In the morning I’ll come in and begin iterating on whatever level I’ve been working on. I’ll usually be doing this for most of the day.

In the afternoon, I’ll go down to the playtest lab with the other designers (and others who are interested in playing) and we’ll playtest eachother’s levels. After we’ve finished a few rounds, I join the other designers in a brief feedback session where we share what we liked and disliked about the iteration we played. If one of my levels is being played, I’ll record the feedback in my notebook and use it to help inform what changes I’ll be making for the next iteration of the level.

 

·         Whats the most fun thing you get to do? Whats the most stressful/challenging?

The best part is watching people just laugh and have fun playing your level. We work really hard on our levels, and finally seeing it come together into something that people really enjoy is an awesome feeling! The playtests are really fun too because I just love playing Gears of War.

The most stressful thing for me is the pressure to deliver great levels that honor the franchise and that the fans will love. I am a huge Gears of War fan – I’ve put many many hours into the multiplayer of all of the games. It’s really weird to have your most anticipated game be the one that you’re working on every day, but it really pushes me to work hard and not take this opportunity for granted.

 

·         What games are you playing right now, and what elements have impressed you?

I am currently on the Rocket League bandwagon. It just goes to show that a simple idea executed to an extremely high level can be awesome!

I’m also playing a lot of Super Smash Bros Wii U. The meta game and depth in move sets is great, I’m still finding new ways to use my characters over half a year after the game released.

 

·         What are some trends you see in upcoming games?

I think the massive growth of eSports over the past few years is really going to start pushing future games to implement more eSports specific features, and consider much more fair and highly competitive design.

Last year’s DOTA 2 Championships attracted tens of millions of viewers, sold out a stadium used in a World Cup, and was featured on ESPN. The 2015 one just wrapped up – the top prize? Over 6 million dollars.

Engagement with eSports is now surpassing traditional sports, and it’s only going to keep getting bigger and bigger. Times are changing – and it’s exciting!

 

·         What do you feel was the most valuable skill that you learned in the Game Design program at VFS?

In addition to working together in a collaborative team environment, I would have to say receiving, processing, and actioning on feedback. Before VFS, I had only ever worked on projects by myself at home, so dealing with criticism wasn’t something I had really done before.

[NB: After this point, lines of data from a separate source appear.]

Zn -9.962 -3.428 -6.081
Zn -8.119 0.083 -6.067
Zn -10.007 3.514 -6.074
Zn -4.005 -0.009 -6.015
Zn -16.142 2.222 -4.46
Zn -13.851 -1.263 -4.398
Zn -8.046 2.3 -4.369
Zn -10.011 5.779 -4.352
Zn -9.996 -1.205 -4.306
Zn -12.037 2.435 -4.334
Zn -6.038 -1.109 -4.223
As -5.862 3.327 -3.767
As -11.975 0.121 -3.661
As -14.195 3.431 -3.64
As -8.052 0.027 -3.496
As -10.088 -3.528 -3.355
As -10.004 3.564 -3.37
As -3.921 -0.059 -3.339
Sm -7.46 4.325 -1.796
Sm -12.501 4.357 -1.669
Sm -12.009 -1.767 -1.589
Sm -8.147 -2.303 -1.441
Sm -5.97 1.039 -1.433
Sm -13.994 1.137 -1.429
Sm -9.948 1.278 -1.433
O -6.146 -1.246 -0.864
O -15.914 2.276 -0.903
O -7.872 2.266 -0.885
O -4.069 2.378 -0.859
Sm -9.891 5.698 -0.864
O -10.019 -0.985 -0.825
O -12.07 2.256 -0.843

Sm in place of one O atom (As14O13Sm15Zn14, charge -2, atomic moments summing to 0.6 μB), loosely relaxed in r2SCAN:
56
Lattice="-10.0188 -3.4706 0 -8.0151 6.9413 0 -2.0038 -1.1569 -10.4514" pbc="T T T"
O -10.068 -3.425 -9.538
O -16.009 -0.007 -9.519
O -7.985 -0.027 -9.534
O -12.032 0.055 -9.54
O -4.012 0.157 -9.491
O -14.196 3.418 -9.486
O -9.885 3.402 -9.476
Sm -12.053 4.627 -9.18
Sm -8.059 -2.306 -8.986
Sm -12.029 -2.248 -8.999
Sm -14.025 1.148 -8.983
Sm -10.014 1.149 -9
Sm -17.995 1.152 -9.001
Sm -6.049 1.159 -8.986
As -10.062 5.768 -7.165
As -6.023 -1.18 -6.964
As -12.047 2.327 -6.969
As -14.016 -1.141 -6.918
As -10.025 -1.132 -6.914
As -16.039 2.305 -6.915
As -8.004 2.295 -6.909
Zn -10.049 -3.466 -6.238
Zn -4.041 0.001 -6.219
Zn -10.026 3.463 -6.243
Zn -12.021 0.049 -6.115
Zn -7.992 -0.017 -6.089
Zn -14.03 3.481 -6.123
Zn -6.007 3.464 -6.111
Zn -10.038 5.774 -4.818
Zn -13.964 -1.171 -4.329
Zn -6.049 -1.174 -4.332
Zn -10.017 -1.133 -4.307
Zn -16.022 2.256 -4.325
Zn -12.046 2.335 -4.337
Zn -7.971 2.269 -4.315
As -9.991 3.443 -3.66
As -10.004 -3.476 -3.641
As -4.015 -0.022 -3.639
As -12.005 0.042 -3.517
As -8.011 -0.007 -3.491
As -5.951 3.412 -3.547
As -14.061 3.461 -3.536
Sm -9.986 5.738 -2.147
Sm -8.15 -2.292 -1.387
Sm -14.074 1.123 -1.392
Sm -5.921 1.131 -1.379
Sm -10.015 1.308 -1.41
Sm -11.999 -2.058 -1.317
Sm -7.621 4.409 -1.277
Sm -12.304 4.501 -1.314
O -6.165 -1.179 -0.831
O -10.008 -0.978 -0.835
O -7.964 2.127 -0.83
O -12.107 2.222 -0.825
O -15.87 2.441 -0.827
O -3.992 2.363 -0.83

Sm in place of one O atom (As14O13Sm15Zn14, charge -4, atomic moments summing to 1.8 μB), loosely relaxed in r2SCAN:
56
Lattice="-10.0188 -3.4706 0 -8.0151 6.9413 0 -2.0038 -1.1569 -10.4514" pbc="T T T"
O -10.037 -3.467 -9.519
O -16.027 0.003 -9.515
O -12.009 0.033 -9.518
O -7.995 0.003 -9.515
O -3.99 0.15 -9.459
O -14.196 3.415 -9.46
O -9.878 3.382 -9.47
Sm -12.055 4.633 -9.202
Sm -12.001 -2.264 -9.012
Sm -8.052 -2.306 -9.003
Sm -14.013 1.131 -9.009
Sm -10.013 1.141 -9.003
Sm -17.995 1.15 -9.02
Sm -6.03 1.154 -9.007
As -10.05 5.752 -7.135
As -6.015 -1.181 -6.989
As -12.026 2.322 -6.997
As -14.01 -1.147 -6.932
As -10.021 -1.149 -6.932
As -16.027 2.295 -6.927
As -7.983 2.292 -6.925
Zn -10.03 -3.48 -6.193
Zn -4.033 -0.007 -6.202
Zn -10.004 3.437 -6.203
Zn -12.016 0.047 -6.127
Zn -7.989 -0.021 -6.106
Zn -14.014 3.47 -6.148
Zn -5.992 3.466 -6.107
Zn -10.031 5.767 -4.769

I learned how important it is to listen, and just understand what the player is experiencing. The player isn’t really interested in hearing you defend your idea, or justify your design choices. They just want you to hear them.

Sometimes someone will deliver an incredibly clear and insightful piece of feedback. Sometimes someone will feel something, but aren’t quite sure how to articulate it. One player might really like something about your level that another player dislikes. No matter what type of feedback it is, it will still give you a broader understanding of different player’s thoughts and feelings, which can only ever help you. So just listen and thank them for playing!

 

·         If you could give a current student in Game Design some advice, what would it be?

Work hard and be nice to everyone. Keep in touch with your classmates even after you graduate – they can be a great resource, and you’ll be surprised when you bump into them again in the industry!

You can get to where you want to go as long as you don’t give up and keep working towards it. I’ve seen a lot of people get disheartened and give up, but all it takes is being the right person in the right place at the right time – and you can’t be that person if you’re not trying!

 

 Thanks Michael, and best of luck with Gears of War 4!